*LIST OF TASKS*.
1. Use the text on evaluating students who are deaf or hard of hearing to answer these questions.
(a) What do standardized tests often fail to identify?
(b) Which three types of information about the child must be gathered per IDEA 300.304?
(c) What is the profession of Tatyana Elleseff?
2. List the three topics that, according to the text on evaluating students who are deaf or hard of hearing, the blogs from Tatyana Elleseff delve into.

We all know the scenario – a student with hearing devices and/or Deafness seems ‘okay’ in class, but we know they are struggling and often frustrated to keep up. The school team sees the grades and the student turning in acceptable work. But we know there is more to identification of special needs than just looking at grades!

Class grades are relatively subjective and refer to the students’ work in the school setting. Standardized tests often don’t identify the full range and extent of language learning issues. Subtle language deficits, like we often see with our young students or our older ‘star’ students who are deaf or hard of hearing, can cause significant academic performance issues, especially over time. This article will look deeper into these issues.

The full and individual evaluation is central to determining eligibility and calculating present levels of academic and functional performance. Per IDEA 300.304 a variety of assessment tools and strategies must be used to gather relevant functional, developmental, and academic information about the child. No single measure, like ‘good grades’ can be used as the sole criterion for determining whether a child has a disability. Assessments and other evaluation tools include those tailored to assess specific areas of educational need.

Three blogs1, 2, 3 from speech language pathologist Tatyana Elleseff delve into the issues of subtle language impairment, good grades, and the shortcomings of standardized language tests. This article summarizes some of this information.

*GIVEN INFORMATION*.
When SrMgSb in I4/mmm is calculated with SOGGA, the lowest zone-center optical phonon frequency (negative if imaginary) is 65.34 cm^-1. When V4SiSnC2 in P-6m2 is calculated with PET-MAD-S 1.6 (machine-learned potential), the atomic volume is 12.3 Å³/atom. When hcp Lu ((11-20) plane strained biaxially by +3%, remaining dimensions unchanged) is calculated with r2SCAN, the resistivity ρ at 300 K is 60.0 μΩ cm. Measurements on unstrained Lu (P63/mmc) find a resistivity of 58.2 μΩ cm (polycrystal, 295 K, handbook value). When Cu2ZnSiS3Se in Cm is calculated with r2SCAN, the length of lattice vector a is 7.520 Å, the unit-cell edge length b is 7.457 Å, the c is 6.494 Å, the ρ_calc is 4.406 g/cm^3, the avg. NN distance rNN is 2.228 Å and the β (conventional cell) is 125.0 degrees.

Computed values

* tetragonal calcium lanthanum yttrium telluride (CaLaY2Te4) (P4/mmm), wavelength: 555, thickness: 200: PBEsol, for the best-conducting or the mean polarisation (remark: above a zero of ε1 at 1.67 eV that is too damped to count) lowest plasmon energy ħω_p (highest-conductivity or averaged polarization) 14.88 eV
* trigonal gold gallium aluminum nitride (Au10Ga2Al33N35) (P3m1): r2SCAN, for the best-conducting or the mean polarisation lowest plasmon energy ħω_p (highest-conductivity or averaged polarization) 1.60 eV
* monoclinic titanium nitride (Ti5N2) (C2/c): r2SCAN, for the best-conducting or the mean polarisation (remark: above a zero of ε1 at 0.30 eV that is too damped to count) lowest plasmon energy ħω_p (highest-conductivity or averaged polarization) 14.04 eV
* cubic lanthanum bismuth selenide (La4BiSe3) (Pm-3m): r2SCAN+rVV10, for the best-conducting or the mean polarisation lowest plasmon energy ħω_p (highest-conductivity or averaged polarization) 1.64 eV
* tetragonal YSiS (P4/nmm): r2SCAN, for the best-conducting or the mean polarisation (remark: above a zero of ε1 at 1.63 eV that is too damped to count) lowest plasmon energy ħω_p (highest-conductivity or averaged polarization) 17.68 eV
* orthorhombic Tb3PS2 (Immm): r2SCAN, for the best-conducting or the mean polarisation lowest plasmon energy ħω_p (highest-conductivity or averaged polarization) 2.19 eV
* triclinic Bi2Hg4TaO4F4 (P-1), wavelength: 633, thickness: 10: r2SCAN+rVV10, for the best-conducting or the mean polarisation lowest plasmon energy ħω_p (highest-conductivity or averaged polarization) 3.20 eV
* ZnIn2Mo3N6 (R3m): r2SCAN+rVV10, for the best-conducting or the mean polarisation (remark: above a zero of ε1 at 1.20 eV that is too damped to count) lowest plasmon energy ħω_p (highest-conductivity or averaged polarization) 13.05 eV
Computed values

Bi₂Mg(001) (space group C2/m, No. 12), 8.6 Å thin film | vdW-DF3-opt2 (remark: doubtful) | density of states within about 0.2 eV of the Fermi energy: 0.459 states/eV per atom
MnNiSn (space group F-43m) | GGA-PBEsol | net magnetization: 1.06 μB per atom
AlAgTlF₅ (space group Imm2, No. 44) | rev-vdW-DF2 (remark: doubtful) | V/N: 18.3 Å³ per atom
ordered Hf₀.₂₅Zr₀.₇₅O₂ (space group I-42m, No. 121) | DFT-LDA | theoretical widest gap in the density of states around EF: 4.048 eV | theoretical energy of the lowest unoccupied state relative to the highest occupied state: 4.048 eV
PbSn₂TeO₄Br₂ (space group Amm2, No. 38) | HSE06 hybrid DFT | conduction-band effective mass: 0.49 m₀
Tl2PtBr4 (space group P4/mmm) | HSE06 hybrid DFT | conduction-band effective mass: 0.59 m₀
ordered HfPtSe₁.₅Te₂.₅ (space group Cm, No. 8), substitutional antimony impurity at the tellurium site (site 4 of 5), x_Sb = 20% | rVV10 | density of states within about 0.4 eV of the Fermi energy: 0.296 states/eV per atom
Ga₂Se₅ (space group C2/m, No. 12), 2D form, number of layers: 2 | r2SCAN+D4 | valence band maximum below the vacuum level: 5.54 eV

TiNbN2 (space group R-3m) was studied in r2SCAN, where its density equals 6.94 g/cm³, its energy relative to competing phases equals 99 meV per atom, its E$_{coh}$ per atom equals 6.71 eV per atom and its DOS at E$_F$ equals 0.41 per eV per atom.
Within r2SCAN, Au4 Ba1 (space group No. 63) is found to have a density of 12.61 g/cm³, an energy relative to competing phases of 23 meV per atom, an E$_{coh}$ per atom of 3.65 eV per atom and a DOS at E$_F$ of 0.18 per eV per atom.
TiH4As2O9 (space group Iba2) was studied in r2SCAN, where its density equals 3.36 g/cm³ and its E$_{coh}$ per atom equals 4.38 eV per atom. When TiH4As2O9 (α, P21/c) is measured, the density is 3.34 g/cm³.
KH (space group Fm-3m) was studied in r2SCAN, where its density equals 1.47 g/cm³. In the lab, it shows a density of 1.43 g/cm³ (298 K).
In1 N1 Sc1 Zr1 (space group No. 186) was studied in r2SCAN, where its density equals 6.36 g/cm³, its energy relative to competing phases equals 8 meV per atom, its E$_{coh}$ per atom equals 5.54 eV per atom and its DOS at E$_F$ equals 0.22 per eV per atom.
ScAu2Be2 (space group I4/mmm) was studied in r2SCAN, where its density equals 9.87 g/cm³, its E$_{coh}$ per atom equals 4.07 eV per atom and its DOS at E$_F$ equals 0.444 per eV per atom.
B2 C4 Li3 (space group No. 187) was studied in r2SCAN, where its density equals 2.30 g/cm³, its E$_{coh}$ per atom equals 5.52 eV per atom and its DOS at E$_F$ equals 0.053 per eV per atom.
Within PBEsol, Au1 Ca2 (space group No. 139) is found to have a density of 5.46 g/cm³ and a DOS at E$_F$ of 0.55 per eV per atom.
Ba1 Bi2 Ca2 (space group No. 36) was studied in r2SCAN+rVV10, where its density equals 5.63 g/cm³, its energy relative to competing phases equals 13 meV per atom and its E$_{coh}$ per atom equals 3.47 eV per atom.
Br3 I2 Li5 (space group No. 139) was studied in r2SCAN, where its density equals 3.71 g/cm³, its energy relative to competing phases equals 29 meV per atom and its E$_{coh}$ per atom equals 3.01 eV per atom.
La4 O12 Ti3 (space group No. 148) was studied in r2SCAN, where its density equals 6.32 g/cm³, its energy relative to competing phases equals 9 meV per atom and its E$_{coh}$ per atom equals 7.01 eV per atom.
Al1 I3 Li2 Te1 (space group No. 8) was studied in r2SCAN+rVV10, where its density equals 3.91 g/cm³, its energy relative to competing phases equals 34 meV per atom and its E$_{coh}$ per atom equals 3.00 eV per atom.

*RESPONSES IN ORDER*.
1.
(a) The full range and extent of language learning issues
(b) Relevant functional, developmental, and academic information
(c) Speech language pathologist

2.
- The issues of subtle language impairment
- Good grades
- The shortcomings of standardized language tests